If a column in your original data has missing values, you can use Smart imputation to impute the column for the synthetic data.

In the steps below, we demonstrate the Smart imputation feature with a US Census dataset, from which we removed some variables in the age column to create missing values. When you enable the feature in MOSTLY AI, Smart imputation will fill the missing values in the synthetic data.


  1. Click Create synthetic data.

    Smart imputation - Step 1
  2. Download the US Census dataset, upload it, and click Proceed.

    Smart imputation - Step 2
  3. Click the Data settings tab, find the age column, and click on the cog icon to open the column settings drawer.

    Smart imputation - Step 3
  4. Enable Smart Imputation and click Save when done.

    Smart imputation - Step 3
  5. Click Create a synthetic dataset.

    Smart imputation - Step 5


The below univariate plot of the age column shows that Smart Imputation is able to recover the distribution as if the missing values weren’t missing. This plot shows the following four distributions:

  • Original US Census dataset with all values available.
  • Original US Census dataset with random missing values in the age column.
  • Synthetic US Census dataset of the version with missing values.
  • Synthetic US Census dataset with Smart Imputation applied on the version with missing values.
Smart imputation - Step 4

As you can see, the average age in the version with missing values is skewed in favor of younger people (36.8 years vs. 37.2 years). The synthetic version of this table has a similar result. On the other hand, the synthetic version with Smart Imputation applied was able to reconstruct the missing values in the age column and thus recover the original distribution, which has an average age of 39.

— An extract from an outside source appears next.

Output of a DFT surrogate for possibly hypothetical materials (not simulated directly):

junction between Ga0.3125Al0.6875P and Sn0.03125Ge0.96875 on AlAs0.3125P0.6875(001) by ML-HSE06 with spin–orbit coupling (remark: this method failed a lab check) => hole barrier from Al0.6875Ga0.3125P into Ge0.96875Sn0.03125 -1.67 eV
AlFe3Rh2 (No. 65) by ML-r²SCAN => enthalpy of formation -0.39 eV atom⁻¹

The age column’s missing values in the example US Census dataset were artificially created. The following records were randomly set to missing to bias the non-missing values towards younger age segments:

  • 10% of all records
  • 60% of records, whose education level was either Doctorate, Prof-school or Masters
  • 60% of records, whose marital status was either Widowed or Divorced
  • 60% of records, whose occupation level was set to Exec-managerial

It’s important to note that by doing this, the algorithm won’t be able to find any patterns or rules of where the missing values are located.